“That’s the spirit”

To anyone that Mr. Stern has taught, he is no average teacher. In teaching style and in personality, he stands out from most educators. I have the privilege of being in one of his classes, and the experience has been at turns exciting and traumatic. Aside from the usual academics in his class, his students are treated with random bits of music that he finds inspirational. Then there are also those days when students duck as red pens – “pens of death” – come flying at them through the air. Special students get cluster bombs; Mr. Stern will throw three, four, or seven pens at once. His catchphrases are renowned in the High School: “that’s the spirit, that’s what Jesus would have done”. Yet Mr. Stern doesn’t give easy classes and individuals are very responsible for taking up their side of education – Mr. Stern doesn’t spoon feed.

I met up with him and asked him some questions as a class was silently taking tests throughout the room. I pulled a stool up to his desk as he scratched out some grading onto tests. The little room always seemed to glow with a bluish light, and on the whiteboard Mr. Stern was projecting encouraging words to his class: “Abandon hope, all ye who enter here” stood in bold under an image of a skull and crossbones. With the projected words catching part of my face I learned things about him I’d never known before.

“Tell me about your childhood.”

Growing up in Illinois, Mr. Stern wasn’t always a fan of school. Many of his teachers were “obtuse”, and weren’t actually very constructive to his learning. There were many classes that he liked in spite of his teachers, however, because some things truly did fascinate him. The maths and sciences of academics have never been his forte, while things like the French Revolution excited him.

“When did you first begin biking?”

“When I was five,” he replied, laughing. “But I guess that when I bought one with my own money at thirteen it was special.” He continued to tell of how he began to mountain bike and bike in races. It became more to him than just a hobby; it was really a way of being alone, and being able to process. (More on that bike later).

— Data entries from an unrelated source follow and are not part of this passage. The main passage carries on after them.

* SrNi2Ga2 in Fddd, (001) surface, 9.4 Å film: DFT-HSE06 calculated band gap E_g 0.00 eV
* IrSnS4 in #10, 2D slab, 1 layer: HSE06+D3(BJ) (remark: doubtful: the cells may differ in a second way, such as a distortion that only some of them made, so their differences needn't come from the stated change) calculated band gap E_g 0.00 eV
* HfAuCuIn, (110) thin film, about 9 Å thick, with Zn for the outermost Cu: DFT-r2SCAN calculated band gap E_g 0.00 eV
* La3PSe2 in #12, (010) slab, 12.7 Å film: HSE12s calculated band gap E_g 0.00 eV
* Bi5SbTe9 in Cm: PBE0 calculated band gap E_g 1.24 eV
* Ni5AsTeSe in Cmcm: r2SCAN+D3(BJ) calculated band gap E_g 0.00 eV
* La5GaSe4 in #87, (100) slab, 19.2 Å film: HISS calculated band gap E_g 0.00 eV
* UBi2O6 in #164, (11-20) slab, 3.9 Å film: PBEsol+U calculated band gap E_g 2.73 eV
* Mn3Re3Cd2Ge4 in Cmmm: PBEsol+SOC calculated band gap E_g 0.00 eV
* ScNbCo2Sb2 in #31, (100) slab, 10.5 Å film: DFT-r2SCAN calculated band gap E_g 0.15 eV
* Pt3Pd in #194, (10-10) slab, 9.4 Å film: DFT-HSE06 calculated band gap E_g 0.00 eV
* LiBaP in #194, (11-20) slab, 11.2 Å film: DFT-HSE06 calculated band gap E_g 1.31 eV
* In3AlN4 in R-3m, (11-20) surface, 4.8 Å film: DFT-HSE06 calculated band gap E_g 0.00 eV
* Sc4PdAg3 in #123: DFT-HSE06 calculated band gap E_g 0.00 eV
* Rb2NiBr4Cl2 in #139, (101) slab, 5.8 Å film: DFT-HSE06 calculated band gap E_g 1.34 eV
* Cd4SnS5 in I4/mmm, (110) surface, 10.9 Å film: r2SCAN+SOC calculated band gap E_g 0.35 eV
* Ca2Ni2Zn in Immm, (100) surface, 8.2 Å film: DFT-r2SCAN calculated band gap E_g 0.00 eV
* Fr3KBr3Cl in Amm2: DFT-HSE06 calculated band gap E_g 4.99 eV
* Sc3Cu3SiGe2 in #189, (10-10) slab, 5.6 Å film: DFT-HSE06 calculated band gap E_g 0.00 eV
* Ta5Nb3 in P4/mmm: DFT-HSE06 calculated band gap E_g 0.00 eV
* Fe4Pt4Ni in #139, (100) slab, 8.1 Å film: DFT-PBEsol calculated band gap E_g 0.00 eV
* Ti3Cu2 in #139, (110) slab, 8.7 Å film: HSEsol calculated band gap E_g 0.00 eV
* PdGa3 in Cmcm: MS1 calculated band gap E_g 0.00 eV
* ordered Ga0.4Al0.1In0.5P0.4Sb0.6 in #8: DFT-PBEsol calculated band gap E_g 0.00 eV
* ScInGaCrO6 in #146: B3PW91 calculated band gap E_g 4.06 eV
* Sc5C in #166, (11-20) slab, 9.8 Å film: DFT-HSE06 calculated band gap E_g 0.00 eV
* PdNiCu2 in #166, (10-10) slab, 6.0 Å film: DFT-PBEsol calculated band gap E_g 0.00 eV
* Zr5CN4 in Immm, (010) surface, 6.9 Å film: DFT-r2SCAN calculated band gap E_g 0.00 eV
* Nb4N5 in #87, (100) slab, 10.2 Å film: DFT-HSE06 calculated band gap E_g 0.00 eV
* Ca5Zn4Ge, (110) thin film, about 10 Å thick (on the ordered crystal's own axes), with Sr for the outermost Ca: rev-vdW-DF2 calculated band gap E_g 0.00 eV
* Mg3Hf2TaN6 in #12: DFT-r2SCAN calculated band gap E_g 0.00 eV
* Sn2PtS5Se in Cm: MS-B86bl calculated band gap E_g 1.40 eV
SevenNet-l3i5 (machine-learned potential) run on SnSi3Ge4 in Fmm2, no. 42 finished: SnGe–SiGe mixing energy (Pmma endmembers as reference) = 30.11 meV atom⁻¹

1. chalcopyrite silver aluminum telluride, Ag diffusion via vacancies, ion charge: 1, path: the easiest: r2SCAN+rVV10 on a learned potential's paths migration barrier 0.50 eV
2. ordered ferroelectric HZO, Ge_i migration, neutral: HSE06 migration barrier (along [0 0 1]) 1.40 eV
3. In2O3, Ge migration by the vacancy mechanism, bixbyite, on In's site, paired with a vacancy of In, charge -2: r2SCAN (remark: this method missed its lab check) migration barrier (in all three dimensions) 2.25 eV
4. wurtzite aluminum nitride, Co_i migration, neutral, unpaired electrons: 1: HSE06 (remark: The lowest form's or the saddle's largest moves, in the smaller cell and then in HSE06, add up to over 0.8 Å, so HSE06's value is less sure) migration barrier (within the (0 0 1) plane) 0.76 eV
5. C, B migration by the interstitial mechanism, diamond-cubic, charge +1: RPA+ on r2SCAN's orbitals migration barrier (in all three dimensions) 0.60 eV
6. CdTe, Si migration by the interstitial mechanism, zinc-blende, charge +2: HSE06 (remark: this method missed its lab check) migration barrier (in all three dimensions) 0.78 eV
7. Ge3 Sn1 (#115), Ge diffusion via vacancies, path: the easiest: r2SCAN on a learned potential's paths migration barrier 0.71 eV
8. zincblende gallium phosphide, N_i migration, -1 charge state: r2SCAN migration barrier (in all three dimensions) 1.92 eV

Simulation summary

Mo3Mn (space group #123)
functional: r2SCAN
total magnetic moment per atom: 0.4 μB/atom

Co2B (space group Cmcm)
functional: r2SCAN
atomic volume: 9 A^3/atom
experiment: Co2B (I4/mcm): volume = 8.85 Å³/atom (diffraction)

BiPuO4 (space group #166)
functional: HSE06
largest site-resolved magnetic moment: 2.92 μB
magnetisation μ_0M: 0.44 T
FM stabilisation energy against the most favourable competing order: 3 meV per magnetic atom

AgNbO2(O2) (space group Pba2)
functional: r2SCAN
ΔE_f: -1.6 eV/atom

TlInSe2 (thallium indium selenide) (space group #140), start: r²SCAN
functional: G₀W₀@r²SCAN
G0W0-corrected r2SCAN minimum direct band gap: 1.39 eV
energy of the minimum direct gap above E_g in r²SCAN-based G₀W₀: 0.00 eV
experiment: smallest direct gap = 1.36 eV (TlSe type, single crystal, forbidden direct transition, extrapolated to zero pressure, optical absorption)

orthorhombic nickel monogermanide, (011)-oriented surface, treated as non-magnetic
functional: r2SCAN
vacuum work function: 4.7 eV

La3BiO6 (space group Cmc21)
functional: r2SCAN
density ρ: 6.97 g/cm^3
decomposition energy ΔE_d (compound minus competing phases): 39 meV/atom
cohesive energy: 6.17 eV/atom

Zn4Ge5As6Te (space group #216)
functional: r2SCAN
atomic volume: 23 A^3/atom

a-SiO2 terminated by OH at an areal density of 4.1 nm⁻², band of the C-H stretch of CH bonded to two C (5 modes per cell) at the reacting site after the step O-H* + SiPh(OMe)3 → O-SiPh(OMe)2* + MeOH, 1.5 nm² cell
functional: PBEsol
remark: not checked against measurements; one small patch, and a learned potential made the glass; the product may have lower forms; rough, from few k-points
IR intensity per cell summed over both in-plane directions: 17 km/mol

H-terminated Si(110) (apart from the reaction site), band of the antisymmetric deformation of SiH3 bonded to Si (2 modes per cell) at the reacting site after the step Si2H6(g) → Si2H5* + H* (at two bonded surface atoms (bare Ge and bare Ge)), 1.3 nm² cell
functional: r2SCAN+rVV10
remark: not checked against measurements; this method's intensities are noisy on Si and Ge, and weak ones by twofold or more; the product may have lower forms
IR band intensity per simulation cell (electric field along the surface normal): 49 km/mol

β-Si3N4(0001) with 6.0 NH2 and 6.0 NH per nm², band of the rock of CH3 bonded to N (the 2nd highest in wavenumber of 4 such; one mode per cell) at the reacting site after the step N-H* + SiMe2(NMe2)2 → N-SiMe2(NMe2)* + HNMe2, 1.5 nm² cell
functional: PBEsol
remark: not checked against measurements; the product may have lower forms
IR band intensity per simulation cell (electric field along the surface normal): 0.9 km/mol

Computed values

Crystal; Symmetry; Method; Alloy formation enthalpy from the P63mc parent compounds InSb and AlSb [meV per atom]
In5AlSb6; P31m, trigonal; PBEsol0; 1.050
Calculated properties

| compound | space group | functional | monolayer strain on release from the crystal [%] | centre-to-centre layer separation in the crystal [angstrom] | shortest interlayer contact distance d_min [angstrom] |
|---|---|---|---|---|---|
| BiNi2Se2 | P63/mmc | r²SCAN+rVV10 | -0.3 | 7.60 | 3.50 |
| La3N2 | No. 164 | r²SCAN+rVV10 | -0.5 | 9.62 | 4.37 |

Simulation summary

clean amorphous InGaZnO4 surface, O atom (bonded to C and Al, and to Zn of the surface) of intact adsorbed AlMe2(OiPr), 0.86 nm⁻² coverage | r2SCAN ΔSCF on r2SCAN+rVV10 geometries (remark: not checked against measurements; one small patch, and a learned potential made the glass) | core-level O 1s binding-energy shift (relative to O bonded to C and Al in gaseous AlMe2(OiPr)): 0.51 eV | initial-state part of the O 1s shift (relative to O bonded to C and Al in gaseous AlMe2(OiPr)): 1.88 eV | final-state (screening) part of the O 1s shift (relative to O bonded to C and Al in gaseous AlMe2(OiPr)): -1.37 eV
[r2SCAN+rVV10] pristine TiN(100), surface Ti atom (bonded to 5 N, and to Cl of the adsorbate; level with the adsorbate-free surface's top heavy atom; one of 5 alike) beside the adsorbed product of the step MoCl5 → MoCl4* + Cl*, coverage 0.86 per nm² (remark: the product may have lower forms): length of the shortest titanium–nitrogen bond = 2.06 Å, largest bonded Ti–N distance = 2.19 Å, Ti–Cl(ads) bond length = 2.45 Å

{"formula": "wurtzite aluminum nitride", "sg": "P63mc", "case": "defect pair of N-site C and a vacant Al site, charge -1, spin 1/2, about Cs symmetry, nucleus: N with 3 Al at 1.87 to 1.89 Å, with the most spin", "xc": "DD-PBE0 on HSE06 geometries", "remark": "this charge is never the stable one", "¹⁴N isotropic hyperfine coupling constant [MHz]": 29.6, "¹⁴N anisotropic hyperfine constant b (A∥ = a + 2b) [MHz]": 36.1, "C_Q(¹⁴N) [MHz]": 5.25, "∫(ρ↑ − ρ↓) dV over the atom's Voronoi cell [electrons]": 0.790}
{"formula": "beta-Si3N4", "sg": "P63/m", "case": "interstitial N, charge -2, spin 1/2, about C1 symmetry, nucleus: N with 3 Si at 1.70 to 1.86 Å, 2.07 Å from the atom with the most spin", "xc": "DD-PBE0 on HSE06 geometries", "remark": "this charge is never the stable one", "¹⁴N isotropic hyperfine coupling constant [MHz]": 11.6, "¹⁴N anisotropic hyperfine constant b (A∥ = a + 2b) [MHz]": 19.5, "C_Q(¹⁴N) [MHz]": 0.48, "∫(ρ↑ − ρ↓) dV over the atom's Voronoi cell [electrons]": 0.352}
{"formula": "sinoite (disilicon dinitride oxide)", "case": "Si-site Zn, charge -1, spin 1/2, about C1 symmetry, nucleus: N with 3 Si at 1.72 to 1.73 Å, 2.72 Å from the atom with the most spin", "xc": "PBEsol on HSE06 geometries", "¹⁴N isotropic hyperfine coupling constant [MHz]": 0.78, "¹⁴N anisotropic hyperfine constant b (A∥ = a + 2b) [MHz]": 2.81, "C_Q(¹⁴N) [MHz]": -1.73, "∫(ρ↑ − ρ↓) dV over the atom's Voronoi cell [electrons]": 0.054}
{"formula": "wurtzite gallium(III) nitride", "case": "Ga-site Li, charge 0, spin 1, about Cs symmetry, nucleus: N with 3 Ga at 1.89 to 1.91 Å and 1 Li at 1.91 Å, 3.4 Å from the atom with the most spin, mean of 2 alike", "xc": "PBEsol on HSE06 geometries", "¹⁴N isotropic hyperfine coupling constant [MHz]": 1.99, "¹⁴N anisotropic hyperfine constant b (A∥ = a + 2b) [MHz]": 2.00, "C_Q(¹⁴N) [MHz]": -1.69, "∫(ρ↑ − ρ↓) dV over the atom's Voronoi cell [electrons]": 0.101}
{"formula": "c-boron nitride", "case": "vacant B site, charge -1, spin 1, about Cs symmetry, nucleus: N with 3 B at 1.51 to 1.52 Å, with the most spin, mean of 2 alike", "xc": "DFT-HSE06", "¹⁴N isotropic hyperfine coupling constant [MHz]": 27.3, "¹⁴N anisotropic hyperfine constant b (A∥ = a + 2b) [MHz]": 16.4, "C_Q(¹⁴N) [MHz]": 2.19, "asymmetry parameter η": 0.02, "∫(ρ↑ − ρ↓) dV over the atom's Voronoi cell [electrons]": 0.616, "s contribution to the site's PAW-sphere spin magnetisation [electrons]": 0.027}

Simulation summary

A neutral P vacancy (site 1 of 3) in Ga8P3As5 (Cm) (32-atom cell) was studied in DFT-HSE06 (remark: doubtful), where its net spin magnetisation per cell equals 0.000 Bohr magnetons and its maximum spin magnetic moment on a single atom equals 0.000 Bohr magnetons.

Bi substituting for Se (next to 3 Cd and 1 Zn) in Cd3Zn5S5Se3 (Pm) (1 in 6) was studied in DFT-r2SCAN (remark: doubtful: the moment doesn't fit the electron count, so bands are partly filled on this k-mesh), where its net spin magnetisation per cell equals 0.778 Bohr magnetons and its maximum spin magnetic moment on a single atom equals 0.204 Bohr magnetons.

Os replacing Ru ($\mathrm{Os_{Ru}}$) (site 2 of 2) in Mg$_3$O$_6$Ru (R-3) (site fraction 1/4) was studied in DFT-HSE06, where its net spin magnetisation per cell equals 8 Bohr magnetons and its maximum spin magnetic moment on a single atom equals 2.201 Bohr magnetons.

Within r²SCAN+rVV10, a neutral vacancy on the O sublattice ($\mathrm{V_{O}}$) (next to 3 Cr and 1 Mn) in Cr$_3$FeMn$_2$O$_8$ (R-3m) (supercell of 28 atoms) is found to have a net spin magnetisation per cell of 8 Bohr magnetons and a maximum spin magnetic moment on a single atom of 4.144 Bohr magnetons.

Within optB88-vdW+U+SOC, Ni replacing Bi ($\mathrm{Ni_{Bi}}$) (next to 3 S) in Bi$_3$STe$_2$ (P-3m1) (site fraction 1/18) (remark: doubtful: the moment doesn't fit the electron count, so bands are partly filled on this k-mesh) is found to have a net spin magnetisation per cell of 1.7 Bohr magnetons, a maximum spin magnetic moment on a single atom of 1.507 Bohr magnetons and a maximum on-site orbital magnetic moment (absolute value) of 0.153 Bohr magnetons.

Within N12, Co replacing Ag ($\mathrm{Co_{Ag}}$) in Ag$_2$MnS$_4$Sn (I-42m) (site fraction 1/8) is found to have a net spin magnetisation per cell of 22 Bohr magnetons and a maximum spin magnetic moment on a single atom of 4.121 Bohr magnetons.

Within DFT-r2SCAN, a neutral Ca-on-La antisite defect ($\mathrm{Ca_{La}}$) in CaCoLa$_2$O$_6$ (R-3) (supercell of 30 atoms) is found to have a net spin magnetisation per cell of 4 Bohr magnetons.

Within DFT-PBEsol, Ag substituting for W in scheelite-type BaWO4 (I41/a) (1 in 4) is found to have a net spin magnetisation per cell of 3 Bohr magnetons and a maximum spin magnetic moment on a single atom of 0.548 Bohr magnetons.

Cu replacing Zn ($\mathrm{Cu_{Zn}}$) in O$_6$Pd$_3$Zn (Cmmm) (site fraction 1/4) was studied in DFT-r2SCAN, where its net spin magnetisation per cell equals 1 Bohr magnetons and its maximum spin magnetic moment on a single atom equals 0.631 Bohr magnetons.

Ru replacing Rh ($\mathrm{Ru_{Rh}}$) in CrRh$_3$ (Pm-3m) (site fraction 1/24) was studied in DFT-PBEsol (remark: doubtful), where its net spin magnetisation per cell equals 9.348 Bohr magnetons.

Sm replacing La ($\mathrm{Sm_{La}}$) (site 2 of 4) in lanthanum diphosphide (Cc) (site fraction 1/8) was studied in DFT-PBEsol, where its net spin magnetisation per cell equals 5.001 Bohr magnetons and its maximum spin magnetic moment on a single atom equals 5.371 Bohr magnetons.

Al replacing Se ($\mathrm{Al_{Se}}$) in beta-indium monoselenide (P6$_3$/mmc) (site fraction 1/16) was studied in r²SCAN+D3(BJ) (remark: doubtful: the moment doesn't fit the electron count, so bands are partly filled on this k-mesh), where its net spin magnetisation per cell equals 0.778 Bohr magnetons and its maximum spin magnetic moment on a single atom equals 0.162 Bohr magnetons.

{"compound": "CsNa2Sb", "space_group": "Pmmn", "method": "r2SCAN+rVV10", "volume [Å³/atom]": 38}
{"compound": "orthorhombic Ag3 Al2 La1", "space_group": "Cmcm", "experiment": "Ag3 Al2 La1 (P6/mmm): volume 20.21 Å³/atom (diffraction)", "method": "r²SCAN", "volume [Å³/atom]": 21}
{"compound": "monoclinic Cl8 Ga2 Ge1", "space_group": "C2/m", "method": "r2SCAN+rVV10", "volume [Å³/atom]": 27}
{"compound": "C17H15N3O3", "space_group": "Cc", "method": "r2SCAN+rVV10", "volume [Å³/atom]": 9}
{"compound": "monoclinic Ca5 Mg4", "space_group": "C2/m", "method": "r²SCAN", "volume [Å³/atom]": 33}
{"compound": "monoclinic Hf1 Na2 Pa1 Te4", "space_group": "P2/m", "method": "r2SCAN+rVV10", "volume [Å³/atom]": 29}
{"compound": "tetragonal In1 Y2 Zn1", "space_group": "P4/mmm", "method": "r²SCAN", "volume [Å³/atom]": 24}
{"compound": "tetragonal Al1 Cu4 Ge3 Sr2", "space_group": "P-4m2", "method": "r²SCAN", "volume [Å³/atom]": 18}
{"compound": "Rb3K4NaBr8", "space_group": "R-3m", "method": "r2SCAN+rVV10", "volume [Å³/atom]": 36}
{"compound": "rhombohedral S3 Se1 U2", "space_group": "R-3m", "method": "r2SCAN+rVV10", "volume [Å³/atom]": 28}
{"compound": "MgHf4S8", "space_group": "C2/m", "method": "r²SCAN", "volume [Å³/atom]": 21}
{"compound": "rhombohedral Ag7 Cu1 F12", "space_group": "R-3", "method": "r²SCAN", "volume [Å³/atom]": 14}
{"compound": "rhombohedral F6 Sr1 Tc1", "space_group": "R-3m", "method": "r²SCAN", "volume [Å³/atom]": 13}
{"compound": "RbK3Na2Bi2", "space_group": "P3m1", "method": "r2SCAN+rVV10", "volume [Å³/atom]": 40}
{"compound": "monoclinic S1 Sc4 Se2 Si1", "space_group": "P2/m", "method": "r²SCAN", "volume [Å³/atom]": 20}
{"compound": "tetragonal Ni9 Ti2 V1", "space_group": "P4/mmm", "method": "r²SCAN", "volume [Å³/atom]": 11}
{"compound": "orthorhombic Fe6 Ta1 Ti5", "space_group": "Cmmm", "method": "r²SCAN", "volume [Å³/atom]": 13}
{"compound": "orthorhombic Cu3B6O12·H2O", "space_group": "Fdd2", "method": "r²SCAN", "volume [Å³/atom]": 8}
{"compound": "rhombohedral Cu3 F12 Rb2 Zn1", "space_group": "R-3m", "method": "r²SCAN", "volume [Å³/atom]": 14}
{"compound": "NiPt5", "space_group": "C2/m", "method": "r²SCAN", "volume [Å³/atom]": 15}
{"compound": "RhAl5", "space_group": "Pmma", "method": "r²SCAN", "volume [Å³/atom]": 16}
{"compound": "Er2SiAt2", "space_group": "P-3m1", "method": "r2SCAN+rVV10", "volume [Å³/atom]": 33}
{"compound": "hexagonal Pd6 Si4 Y1", "space_group": "P-6m2", "method": "r²SCAN", "volume [Å³/atom]": 15}
{"compound": "monoclinic Ga4 Mg3 Rh1", "space_group": "C2/m", "method": "r²SCAN", "volume [Å³/atom]": 18}
{"compound": "CePtAl5", "space_group": "P4/mmm", "method": "r²SCAN", "volume [Å³/atom]": 19}
{"compound": "PmScNpO6", "space_group": "P-31c", "method": "r²SCAN", "volume [Å³/atom]": 14}
{"compound": "tetragonal Ac2 Ca1 In1 N1", "space_group": "P4/mmm", "method": "r2SCAN+rVV10", "volume [Å³/atom]": 28}
{"compound": "rhombohedral H1 I1 Pa1 S1", "space_group": "R3m", "method": "r2SCAN+rVV10", "volume [Å³/atom]": 24}
{"compound": "tetragonal Ag1 Hf2 In1", "space_group": "P4/mmm", "method": "r²SCAN", "volume [Å³/atom]": 20}
{"compound": "ludwigite-type Ni2CrO2(BO3)", "method": "r2SCAN+U", "volume [Å³/atom]": 9}
{"compound": "orthorhombic Co1 Tb6 Te2", "space_group": "Pmc21", "method": "r2SCAN+rVV10", "volume [Å³/atom]": 26}
{"compound": "tetragonal vanadium(III) fluoride", "space_group": "I41/a", "experiment": "VF3 (R-3c): volume 12.95 Å³/atom (diffraction)", "method": "r2SCAN+U", "volume [Å³/atom]": 17}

Computed values

With GGA-PBE, we obtain for Rb$_6$OBr$_4$ (space group #167) (on the lattice of Cs6OBr4) an avg. NN distance r$_{NN}$ of 3.113 Å and a mean distance between the Rb site and its first-shell neighbors of 2.784 Å.

Calculations on MnFe2CoNi8 (space group Pmm2) (+0.8% biaxial strain in the (010) plane) with GGA-PBE yield a density of states within about 0.4 eV of the Fermi energy of 0.852 states/eV per atom, a spin polarisation of the electronic states near the Fermi level of -39.65 %, a highest spin magnetic moment among all atomic sites of 3.305 μ_B, an E$_{strain}$ of 1.179 meV atom⁻¹ and a mean in-plane stress (negative in compression) of 2.007 GPa.

Experiment gives LiBiO3 (Pccn) an optical gap of 1.63 eV (diffuse reflectance). With HSE, we obtain for LiBiO3 (space group R-3c) a calculated lowest direct bandgap of 1.732 eV.

With RPBE, we obtain for La2NiAlO6 (space group C2/m) (remark: doubtful: the gap is so narrow that the bands may be inverted) an electron band mass of 1.40 m_0.

Calculations on Zn3STe2 (space group C222) (+2.4% biaxial strain in the (001) plane) with GGA-PBE yield a reciprocal of the direction-averaged inverse hole effective mass of 0.218 m_0, an E$_{strain}$ of 5.695 meV atom⁻¹ and a mean in-plane stress (negative in compression) of 1.380 GPa.

Calculations on Ta3Mo3C4 (space group P3m1) (+1.6% biaxial strain in the (0001) plane) with PET-OMat-S (machine-learned potential) yield an E$_{strain}$ of 8.926 meV atom⁻¹ and a mean in-plane stress (negative in compression) of 7.107 GPa.

Calculations on Pb$_2$ZrBa$_3$O$_9$ (space group #164) with MACE-MPA-0 (machine-learned potential) yield a stiffness matrix element C44 of 67.61 GPa.

With GGA-PBEsol, we obtain for BiSbSeTe$_2$ (space group #10) (remark: doubtful: it includes the strain energy of another functional's geometry) an energy relative to the P21/m ordering of 0.375 meV atom⁻¹.

With GGA-PBEsol, we obtain for BaPbHf2O6 (space group P4/mmm) a volume of 14.1 Å3/atom.

Calculations on Ni$_3$Co$_3$FeMn (space group #99) with AM05 yield a magnetization M of 1.28 μB per atom.

Calculations on PtAlMo$_6$ (space group #200) with PET-OMAD-S (machine-learned potential) yield a ΔH$_f$ of -0.22 eV per atom.

Calculations on Fe$_4$Ni$_3$ (space group #12) with r²SCAN yield a volume of 11.6 Å3/atom.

Simulation summary

HfCuSiP [P4/nmm, tetragonal]; PBEsol; softest optical mode frequency at q = 0 (negative if unstable): 94.10 1/cm; phonon-induced electrical resistivity parallel to the basal plane at 300 K: 11.25 μΩ-cm; c-axis resistivity due to electron-phonon scattering at 300 K: 35.98 μΩ-cm; electron-phonon interaction constant lambda: 0.155; mean free path of electrons at 300 K: 21.38 nm
RuAl$_2$ [I4/mmm, tetragonal]; PET-OMAD-S (machine-learned potential); softest optical mode frequency at q = 0 (negative if unstable): 235.5 1/cm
First-principles data

| Compound | Space group | Case | Method | Result |
|---|---|---|---|---|
| HfSSe | - | neutral hafnium vacancy in a sheet, 36-site supercell | hybrid DFT (HSE06) | computed widest gap near the Fermi level 1.258 eV; computed gap between filled and empty levels 0.191 eV |
| RuCuAl4 | P4/mmm | neutral Al vacancy, 24-atom cell, from the pure elements | DFT-PBEsol | formation energy 1.62 eV |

Computed values

[r2SCAN+rVV10] film of YSF(10-10) on tetragonal BaTiO3(100), fit 2: work of separation = 0.593 J/m², shortest nearest-neighbor distance across the interface = 2.18 angstrom, interface dipole (ID) = 0.130 eV
[r2SCAN+rVV10] film of RbDyS2(0001) on Ag2BaSnS4(010): work of separation = 0.240 J/m², shortest nearest-neighbor distance across the interface = 3.49 angstrom, interface dipole (ID) = -2.40 eV
[r2SCAN+rVV10] film of VP(10-10) on Cu(100), fit 3: work of separation = 2.59 J/m², shortest nearest-neighbor distance across the interface = 2.18 angstrom, V_CPD = 0.245 eV
[r2SCAN+rVV10] film of SrNb6O16(010) on As2Te3(001): work of separation = 0.616 J/m², shortest nearest-neighbor distance across the interface = 1.78 angstrom, interface dipole (ID) = 0.497 eV
[r2SCAN+rVV10] film of CdTe(100) on CaO(100): work of separation = 0.578 J/m², shortest nearest-neighbor distance across the interface = 2.26 angstrom, interface dipole (ID) = 1.68 eV
[r2SCAN+rVV10] film of Mo2C(010) on HoRh(110): work of separation = 3.56 J/m², shortest nearest-neighbor distance across the interface = 2.04 angstrom
[r2SCAN+rVV10] I4/mmm TiAl3(101) on R3m Sb2TeSe2(0001) (remark: this method failed a lab check: work of separation): work of separation = 1.63 J/m²
[r2SCAN+rVV10] film of ZrSe3(001) on Si(110): work of separation = 0.797 J/m², shortest nearest-neighbor distance across the interface = 2.44 angstrom, interface dipole (ID) = 0.0777 eV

At the r2SCAN level, triclinic Zn4HgSeTe4 (P1) (+2.4% equibiaxial strain in (001), other strain components zero) shows a conduction-band effective mass of 0.08 m_e. At the PET-MAD-S 1.6 (machine-learned potential) level, tetragonal BaSrAu2S2F2 (P4mm) shows a cell volume per atom of 20.1 Å3/atom.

After studying history and political science in university, Mr. Stern took what was at first just a one-Summer job teaching English at a school in China. But there, the country stunned him. The city of Xi’an was the ancient capital of the Tang empire, and was, in his words, “super historical”. Like something from a movie, temples and ancient palaces stood preserved for eras and could be visited. He ended up working in China full time, drinking in culture and history all the while. He moved to Korea for a short while, where he fell in love with the woman we would come to know as Mrs. Stern. In her words, Mr. Stern is “active, engaged in life, passionate, and persistent”. The two got married, and soon after Mr. Stern moved back to China, now with a wife. He spent the majority of his time in China in the town of Shanxi.

His time in China was for him a truly life changing experience. In the rural town of Shanxi, Mr. Stern saw the world from a completely different perspective. English was as well spoken there as Chinese is in almost any American city. By a simple sink or swim principle, he was forced to learn the language and the local cultures. He told me, his voice slowly catching excitement and rising with a glint in his eyes, of the temples he would come across when biking far out from the town. As he told me about one ancient abandoned fort he discovered, he grabbed a marker and began drawing the structure out on the whiteboard from above, ramparts, moat, bridge, and turrets.

He lived in China for a total of eight years, and became fluent in Mandarin. He currently teaches the language to middle schoolers. After China, he came to Singapore and began working at ICS right away. In the meantime, the eldest of his sons, Andrew, has grown into an 8th grader. Andrew Stern has two younger sisters (one adopted from China) and two younger brothers (one just one year old). Andrew describes his dad as “crazy and very hyper… but also serious and reasonable”. I must say that I can see where he comes from: Mr. Stern manages to blend a likable penchant for the random and unexpected with serious and focused teaching. I can just imagine how interesting the conversations must be that he and his father have over cups of coffee, or the crazy trails his dad must take him on when they go bike riding together.

One of his students described him as “sarcastic”, and another simplify said she thought of tea. One student said that “Mr. Stern is a hyperactive, very chatty, and very caring person – I enjoy his class. He seems really athletic and has a genuine care for his students; sometimes intimidating but really easy to talk to.”

Whether he’s teaching Economics or Mandarin, attacking students or brewing them tea, Mr. Stern is near on impossible to dislike. A deep thinker and active expresser of thoughts, there’s always something interesting for him to talk to you or tell you about. If you haven’t ever sparked up a conversation with him, go find him and do so; you’ll enjoy it, and might get a cup of tea. Just make sure he doesn’t have any red pens on him.